Weekly Opinion Editorial
Major on the Majors!
By Steve Fair
Oklahoma’s Book of Statutes is growing! Oklahoma has 90 categories/titles of laws ranging alphabetically from agriculture to workers compensation. Oklahoma has some doozies- for example: (1) whaling is illegal, (2) you can’t eat another person’s hamburger, (3) No spitting on the sidewalk, (4) it’s illegal to sleep with your boots on, (5) you can’t make ‘ugly’ faces at dogs. Each year, hundreds of laws are added to the books- some necessary, but many added are not essential to the survival of the Sooner state.
Oklahoma legislators collectively proposed over 2,200 new laws in 2021. About 350-400 will make it to the books, many that are unnecessary. The unjustified ones try to fix problems that don’t exist. Others fix something that should be a local issue- classic government overreach. Most of the extraneous ones pass the legislature with near unanimous votes because legislators are trading favors with fellow lawmakers in order to get their legislation supported. It’s not just in Oklahoma. Over legislating is rampant across the country. From Congress to state legislatures, lawmakers believe they must have a bill signed into law to be an effective representative, so they run bills that do little more than clog up the process. Instead of spending precious time on meaningful legislation and the budget, feel good, heartwarming bills take up time and effort. Three observations:
First, Oklahoma legislative leadership should cut back on the number of bills run each year. Twenty years ago, the Oklahoma legislation had less than 1,000 proposed bills each session. That number has more than doubled in two decades and the increase has come under Republican leadership. Instead of majoring on the majors, the budget is often passed in the last days of a legislative session and isn’t afforded the time for scrutiny it deserves.

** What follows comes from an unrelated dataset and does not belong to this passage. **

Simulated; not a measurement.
{"material": "HfSSe on MoSeTe", "family": "stacked monolayers of transition-metal dichalcogenides", "design": {"first": "MoSeTe", "second": "HfSSe"}, "what": "The band offsets of one monolayer on another. The barrier for an electron is the second sheet's conduction edge less the first's, and for a hole the first's valence edge less the second's. Where a sheet's two faces are of different elements, the one named last faces the other sheet. A polar sheet's free structure may be given either way up. No sheet's stability was tested. Structures are Cartesian, in Å.", "method": "Each free sheet is relaxed in r²SCAN+rVV10 within its structure type, after a rough relaxation in PBEsol. Its band edges against the vacuum are HSE06's, with r²SCAN's shift by spin–orbit coupling. A slightly strained common cell, relaxed in r²SCAN+rVV10, adds the dipole that joining makes. It stands for a twisted or incommensurate stack, on which the spacing and binding depend. The sheets' mixing of states and screening of each other are left out, as are excitons, and an alloy is one ordered cell. All is in VASP, without spin polarisation.", "check_against_measurements": {"summary": "Five measured barriers for electrons, all between dichalcogenides of Mo, W or Pt, were missed by 0.07 eV on average, and the difference between two that share a sheet by 0.13 eV, against 0.29 for predicting no change. Three are differences of excitons' energies that neglect their binding, so are probably too small (Baranowski 2017, Catanzaro 2023, Zhao 2024), one is converted from a valence offset (Li 2021, with Goryca 2019's gaps), and the only one from tunnelling spectra was missed by 0.26 eV (Zhang 2025). No polar sheet, no sheet of Zr, Hf or Pd, and no gap or binding energy was checked.", "properties": {"barrier for electrons": {"bar": "missed, with only five measured junctions and four independent changes, where it asks for six of each (their error in a change was 0.13 eV, against 0.29 for predicting none)", "least_change_taken_as_resolved": "0.3 eV"}}, "failed": {"barrier for holes": "an error in a change of 1.12 eV, against a bar of 0.35 and 1.07 for predicting no change, mostly through three doubtful measurements among nine"}}, "caution": "Some of these results are doubtful; see the notes after them.", "first": {"name": "MoSeTe", "formula": "MoTeSe", "structure_type": "trigonal prisms, like MoS₂", "edges_against_the_facing_vacuum_eV": {"r2SCAN": {"valence": -4.926, "conduction": -3.547}, "HSE06": {"valence": -5.104, "conduction": -3.388}, "HSE06_with_spin_orbit_shift": {"valence": -4.988, "conduction": -3.395}}, "edges_in_this_cell's_zone": ["K", "K"], "gap_eV": 1.592, "least_direct_gap_eV": 1.592, "vacuum_rise_from_far_to_facing_side_eV": -0.82, "before_relaxing": {"symbols": ["Se", "Mo", "Te"], "cell": [[3.3536, 0.0, 0.0], [-1.6768, 2.904303, 0.0], [0.0, 0.0, 17.613473]], "positions": [[-0.0, 1.936202, 7.0], [0.0, 0.0, 8.674731], [-0.0, 1.936202, 10.613473]]}, "relaxed": {"symbols": ["Se", "Mo", "Te"], "cell": [[3.423682, 0.0, 0.0], [-1.711841, 2.964995, 0.0], [0.0, 0.0, 17.458476]], "positions": [[-0.0, 1.976664, 7.0], [-0.0, 0.0, 8.606471], [-0.0, 1.976664, 10.458476]]}}, "second": {"name": "HfSSe", "formula": "HfSeS", "structure_type": "octahedra, like CdI₂", "edges_against_the_facing_vacuum_eV": {"r2SCAN": {"valence": -6.143, "conduction": -4.984}, "HSE06": {"valence": -6.394, "conduction": -4.838}, "HSE06_with_spin_orbit_shift": {"valence": -6.246, "conduction": -4.835}}, "edges_in_this_cell's_zone": ["Γ", "M"], "gap_eV": 1.411, "least_direct_gap_eV": 2.289, "vacuum_rise_from_far_to_facing_side_eV": 0.069, "before_relaxing": {"symbols": ["S", "Hf", "Se"], "cell": [[3.6465, 0.0, 0.0], [-1.82325, 3.157962, 0.0], [0.0, 0.0, 17.129279]], "positions": [[-0.0, 2.105308, 7.0], [0.0, 0.0, 8.438812], [1.82325, 1.052654, 10.129279]]}, "relaxed": {"symbols": ["S", "Hf", "Se"], "cell": [[3.689182, 0.0, 0.0], [-1.844591, 3.194925, 0.0], [0.0, 0.0, 16.992775]], "positions": [[-0.0, 2.12995, 7.0], [-0.0, 0.0, 8.385896], [1.844591, 1.064975, 9.992775]]}}, "alignment": "type II, with electrons in HfSSe and holes in MoSeTe, 0.31 eV apart", "barriers_from_first_into_second_eV": {"electron": -1.284, "hole": 1.103}, "stack": {"principal_strains": [[-0.0056, -0.0056], [0.0057, 0.0057]], "spacing_A": 3.673, "rigid_binding_meV_per_A2": 15.83, "rise_of_second_sheet_by_the_dipole_eV": 0.156, "before_relaxing": {"symbols": ["Se", "Mo", "Te", "Se", "Mo", "Te", "Se", "Mo", "Te", "Se", "Mo", "Te", "Se", "Mo", "Te", "Se", "Mo", "Te", "Se", "Mo", "Te", "Se", "Mo", "Te", "Se", "Mo", "Te", "Se", "Mo", "Te", "Se", "Mo", "Te", "Se", "Mo", "Te", "Se", "Mo", "Te", "Se", "Mo", "Te", "Se", "Mo", "Te", "Se", "Mo", "Te", "Se", "Mo", "Te", "Se", "Mo", "Te", "Se", "Mo", "Te", "S", "Hf", "Se", "S", "Hf", "Se", "S", "Hf", "Se", "S", "Hf", "Se", "S", "Hf", "Se", "S", "Hf", "Se", "S", "Hf", "Se", "S", "Hf", "Se", "S", "Hf", "Se", "S", "Hf", "Se", "S", "Hf", "Se", "S", "Hf", "Se", "S", "Hf", "Se", "S", "Hf", "Se", "S", "Hf", "Se", "S", "Hf", "Se"], "cell": [[14.840338, 0.0, 0.0], [7.42017, 12.852111, 0.0], [0.0, 0.0, 23.880251]], "positions": [[13.278197, 3.60761, 7.0], [15.230874, 3.382135, 8.606471], [13.278197, 3.60761, 10.458476], [10.153915, 2.254756, 7.0], [12.106592, 2.029281, 8.606471], [10.153915, 2.254756, 10.458476], [7.029633, 0.901903, 7.0], [8.98231, 0.676427, 8.606471], [7.029633, 0.901903, 10.458476], [16.793014, 8.342599, 7.0], [18.745691, 8.117123, 8.606471], [16.793014, 8.342599, 10.458476], [13.668732, 6.989745, 7.0], [15.621409, 6.764269, 8.606471], [13.668732, 6.989745, 10.458476], [10.54445, 5.636891, 7.0], [12.497127, 5.411415, 8.606471], [10.54445, 5.636891, 10.458476], [7.420169, 4.284037, 7.0], [9.372845, 4.058561, 8.606471], [7.420169, 4.284037, 10.458476], [4.295887, 2.931183, 7.0], [6.248564, 2.705708, 8.606471], [4.295887, 2.931183, 10.458476], [1.171605, 1.57833, 7.0], [3.124282, 1.352854, 8.606471], [1.171605, 1.57833, 10.458476], [12.887661, 0.225476, 7.0], [0.0, 0.0, 8.606471], [12.887661, 0.225476, 10.458476], [17.18355, 11.724733, 7.0], [19.136226, 11.499258, 8.606471], [17.18355, 11.724733, 10.458476], [14.059268, 10.371879, 7.0], [16.011944, 10.146404, 8.606471], [14.059268, 10.371879, 10.458476], [10.934986, 9.019026, 7.0], [12.887663, 8.79355, 8.606471], [10.934986, 9.019026, 10.458476], [7.810704, 7.666172, 7.0], [9.763381, 7.440696, 8.606471], [7.810704, 7.666172, 10.458476], [4.686422, 6.313318, 7.0], [6.639099, 6.087842, 8.606471], [4.686422, 6.313318, 10.458476], [16.402479, 4.960464, 7.0], [3.514817, 4.734988, 8.606471], [16.402479, 4.960464, 10.458476], [11.325521, 12.40116, 7.0], [13.278198, 12.175684, 8.606471], [11.325521, 12.40116, 10.458476], [8.20124, 11.048306, 7.0], [10.153916, 10.822831, 8.606471], [8.20124, 11.048306, 10.458476], [19.917296, 9.695453, 7.0], [7.029634, 9.469977, 8.606471], [19.917296, 9.695453, 10.458476], [7.73017, 8.738074, 16.880251], [5.875127, 9.809084, 15.494355], [5.875127, 7.667065, 13.887476], [11.440254, 8.738074, 16.880251], [9.585212, 9.809084, 15.494355], [9.585212, 7.667065, 13.887476], [15.150339, 8.738074, 16.880251], [13.295296, 9.809084, 15.494355], [13.295296, 7.667065, 13.887476], [18.860423, 8.738074, 16.880251], [17.005381, 9.809084, 15.494355], [17.005381, 7.667065, 13.887476], [5.875127, 5.525046, 16.880251], [4.020085, 6.596056, 15.494355], [4.020085, 4.454037, 13.887476], [9.585212, 5.525046, 16.880251], [7.730169, 6.596056, 15.494355], [7.730169, 4.454037, 13.887476], [13.295296, 5.525046, 16.880251], [11.440254, 6.596056, 15.494355], [11.440254, 4.454037, 13.887476], [17.005381, 5.525046, 16.880251], [15.150339, 6.596056, 15.494355], [15.150338, 4.454037, 13.887476], [4.020085, 2.312019, 16.880251], [2.165042, 3.383028, 15.494355], [2.165042, 1.241009, 13.887476], [7.730169, 2.312019, 16.880251], [5.875127, 3.383028, 15.494355], [5.875127, 1.241009, 13.887476], [11.440254, 2.312019, 16.880251], [9.585212, 3.383028, 15.494355], [9.585211, 1.241009, 13.887476], [15.150338, 2.312019, 16.880251], [13.295296, 3.383028, 15.494355], [13.295296, 1.241009, 13.887476], [9.585212, 11.951102, 16.880251], [0.31, 0.17, 15.494355], [7.73017, 10.880093, 13.887476], [13.295297, 11.951102, 16.880251], [4.020085, 0.17, 15.494355], [11.440254, 10.880093, 13.887476], [17.005381, 11.951102, 16.880251], [7.730169, 0.17, 15.494355], [15.150339, 10.880093, 13.887476], [20.715466, 11.951102, 16.880251], [11.440254, 0.17, 15.494355], [18.860423, 10.880093, 13.887476]]}, "relaxed": {"symbols": ["Se", "Mo", "Te", "Se", "Mo", "Te", "Se", "Mo", "Te", "Se", "Mo", "Te", "Se", "Mo", "Te", "Se", "Mo", "Te", "Se", "Mo", "Te", "Se", "Mo", "Te", "Se", "Mo", "Te", "Se", "Mo", "Te", "Se", "Mo", "Te", "Se", "Mo", "Te", "Se", "Mo", "Te", "Se", "Mo", "Te", "Se", "Mo", "Te", "Se", "Mo", "Te", "Se", "Mo", "Te", "Se", "Mo", "Te", "Se", "Mo", "Te", "S", "Hf", "Se", "S", "Hf", "Se", "S", "Hf", "Se", "S", "Hf", "Se", "S", "Hf", "Se", "S", "Hf", "Se", "S", "Hf", "Se", "S", "Hf", "Se", "S", "Hf", "Se", "S", "Hf", "Se", "S", "Hf", "Se", "S", "Hf", "Se", "S", "Hf", "Se", "S", "Hf", "Se", "S", "Hf", "Se", "S", "Hf", "Se"], "cell": [[14.840338, 0.0, 0.0], [7.42017, 12.852111, 0.0], [0.0, 0.0, 24.1243]], "positions": [[13.27864, 3.607759, 7.000281], [15.23092, 3.383362, 8.613825], [13.2787, 3.606958, 10.478166], [10.154531, 2.254835, 7.000021], [12.107675, 2.029105, 8.613667], [10.156471, 2.257502, 10.474005], [7.030179, 0.901857, 7.000254], [8.983933, 0.676817, 8.613518], [7.034315, 0.901065, 10.473948], [16.79331, 8.3427, 7.000186], [18.746538, 8.117065, 8.613593], [16.792009, 8.346769, 10.46877], [13.669024, 6.989602, 7.000228], [15.622593, 6.764179, 8.612227], [13.670798, 6.986092, 10.469535], [10.544649, 5.636968, 7.000428], [12.496694, 5.410341, 8.6136], [10.54246, 5.639541, 10.476692], [7.420371, 4.284023, 7.000055], [9.373472, 4.059169, 8.612475], [7.418277, 4.282789, 10.465853], [4.296088, 2.931054, 7.000237], [6.248245, 2.704344, 8.612525], [4.295597, 2.928687, 10.477768], [1.171479, 1.578648, 7.000265], [3.123792, 1.353064, 8.613602], [1.168188, 1.5802, 10.472925], [12.887931, 0.224991, 7.000258], [-0.000229, 0.000266, 8.612214], [12.886298, 0.221064, 10.473303], [17.183903, 11.724519, 7.000896], [19.13586, 11.49799, 8.613857], [17.183051, 11.725673, 10.479269], [14.05956, 10.371908, 7.000342], [16.011297, 10.147813, 8.612988], [14.056377, 10.370104, 10.473995], [10.935733, 9.019157, 7.000849], [12.88774, 8.79271, 8.613121], [10.936202, 9.017816, 10.478688], [7.811152, 7.666304, 7.000175], [9.763441, 7.441273, 8.614055], [7.81145, 7.666712, 10.477889], [4.686873, 6.313342, 7.000388], [6.638875, 6.088745, 8.61314], [4.685805, 6.31221, 10.477556], [16.402849, 4.960681, 7.000731], [3.516086, 4.734509, 8.613922], [16.406763, 4.961878, 10.475992], [11.326072, 12.401201, 7.000247], [13.278416, 12.175938, 8.613837], [11.325357, 12.404136, 10.476631], [8.202038, 11.048499, 7.0], [10.156151, 10.822938, 8.613208], [8.204938, 11.049385, 10.466762], [19.917541, 9.695282, 7.000298], [7.030155, 9.469633, 8.613168], [19.918965, 9.694621, 10.477023], [7.729296, 8.736505, 17.123774], [5.875506, 9.80925, 15.748535], [5.874993, 7.667556, 14.143535], [11.437718, 8.738151, 17.124164], [9.585579, 9.809011, 15.747108], [9.585688, 7.666404, 14.142364], [15.149042, 8.738483, 17.123531], [13.295403, 9.808563, 15.748082], [13.29312, 7.670662, 14.150959], [18.859768, 8.738951, 17.12372], [17.00529, 9.809359, 15.747084], [17.00631, 7.66358, 14.151953], [5.872702, 5.525378, 17.12363], [4.020137, 6.5958, 15.748878], [4.018877, 4.455463, 14.143433], [9.585138, 5.526053, 17.124], [7.730518, 6.596007, 15.7479], [7.732049, 4.455248, 14.155049], [13.294002, 5.524765, 17.123636], [11.440211, 6.596235, 15.74758], [11.440978, 4.452675, 14.144584], [17.003785, 5.523822, 17.124012], [15.150828, 6.596144, 15.746437], [15.148238, 4.452752, 14.145171], [4.018973, 2.313051, 17.12416], [2.165375, 3.383103, 15.74715], [2.168587, 1.240242, 14.147787], [7.728885, 2.310939, 17.123535], [5.875317, 3.382802, 15.746709], [5.872117, 1.24197, 14.146695], [11.438288, 2.312073, 17.123654], [9.585193, 3.38322, 15.747027], [9.583127, 1.237824, 14.146338], [15.149477, 2.311922, 17.123759], [13.295618, 3.382977, 15.74988], [13.296122, 1.244296, 14.147653], [9.584353, 11.95122, 17.123573], [0.310084, 0.169864, 15.746204], [7.727152, 10.878888, 14.153892], [13.293845, 11.950717, 17.123531], [4.019997, 0.170278, 15.749093], [11.440095, 10.878759, 14.144434], [17.004412, 11.950683, 17.1243], [7.730902, 0.17013, 15.748095], [15.153049, 10.881293, 14.146493], [20.713149, 11.951576, 17.123729], [11.44034, 0.169614, 15.747359], [18.859978, 10.881486, 14.143557]]}}, "notes_on_the_results": {"warnings": ["Whatever its alignment is said to be, the junction has next to no gap, by HSE06's or r²SCAN's edges or at the k-points of the strained stack. Electrons can then cross between the sheets, which the stack's coarse k-mesh counts badly, so the dipole, the barriers and the type of alignment are unreliable."]}, "run_times": ["r²SCAN+rVV10 relaxation of a free sheet in VASP, on 9×9 k-points, 2 runs (3 atoms): 276 to 1,118 s each on 16 vCPUs (AMD EPYC, Intel Xeon).", "r²SCAN and HSE06 bands of a free sheet in VASP, on 18×18 k-points (3 atoms): 312 s on 16 vCPUs (Intel Xeon).", "r²SCAN bands of a free sheet with spin–orbit coupling in VASP, on 36×36 k-points (3 atoms): 416 s on 16 vCPUs (Intel Xeon).", "r²SCAN and HSE06 bands of a free sheet in VASP, on 12×12 k-points (3 atoms): 145 s on 16 vCPUs (Intel Xeon).", "r²SCAN bands of a free sheet with spin–orbit coupling in VASP, on 24×24 k-points (3 atoms): 318 s on 16 vCPUs (Intel Xeon).", "r²SCAN+rVV10 search for the stack's spacing in VASP, on 2×2 k-points (105 atoms): 5,707 s on 60 vCPUs (AMD EPYC).", "r²SCAN+rVV10 relaxation of the stack in VASP, on 2×2 k-points (105 atoms): 6,335 s on 60 vCPUs (AMD EPYC).", "r²SCAN+rVV10 energy and dipole of the stack in VASP, on 2×2 k-points (105 atoms): 2,215 s on 60 vCPUs (AMD EPYC).", "r²SCAN+rVV10 energy and dipole of the stack's lower sheet in VASP, on 2×2 k-points (57 atoms): 1,149 s on 60 vCPUs (AMD EPYC).", "r²SCAN+rVV10 energy and dipole of the stack's upper sheet in VASP, on 2×2 k-points (48 atoms): 3,069 s on 60 vCPUs (AMD EPYC)."]}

Second, constituents should press their legislators to major on the majors. If enough voters asked their legislator about the state budget when they interacted with them, legislative leadership would eventually get the message. Ask your representative or senator where is the budget in the process? How big is it? How much will it grow Oklahoma government? Were cuts made where needed? Instead of lobbying to pass or kill a meaningless, unnecessary bill, hold your representative and senator accountable for the budget. Currently in the Oklahoma legislation, a very few select legislators work on the budget and the rest are marginally involved. The legislative leadership deny such an oligarchy exists in regard to the budget, but any honest legislator will tell you it is the truth.
Third, individual legislators need to stop running uncalled for legislation. That takes discipline and may require telling a constitute no, but until they grow some iron rail up the shirt tail, the only party benefiting from Oklahoma’s growing Book of Statutes is the printer.
HB #1569- the Play to Learn bill- passed both chambers with veto proof margins. It is now on the governor’s desk, awaiting his signature. Seriously, do we really need a state law on the books allowing Play to Learn in local school districts? How about one allowing recess in local schools or blackboards in the classroom? Is the Oklahoma Highway Patrol going to enforce it? This is a perfect example of majoring on the minors. Please contact Governor Stitt’s office and ask him to veto HB#1569. Ask your legislator to vote to not override the veto. Passing this kind of laws won’t get Oklahoma to a top ten ranking in the nation. Lawmakers need to refocus on necessary legislation and a state budget that right sizes Oklahoma government, not feel good, heartwarming bills.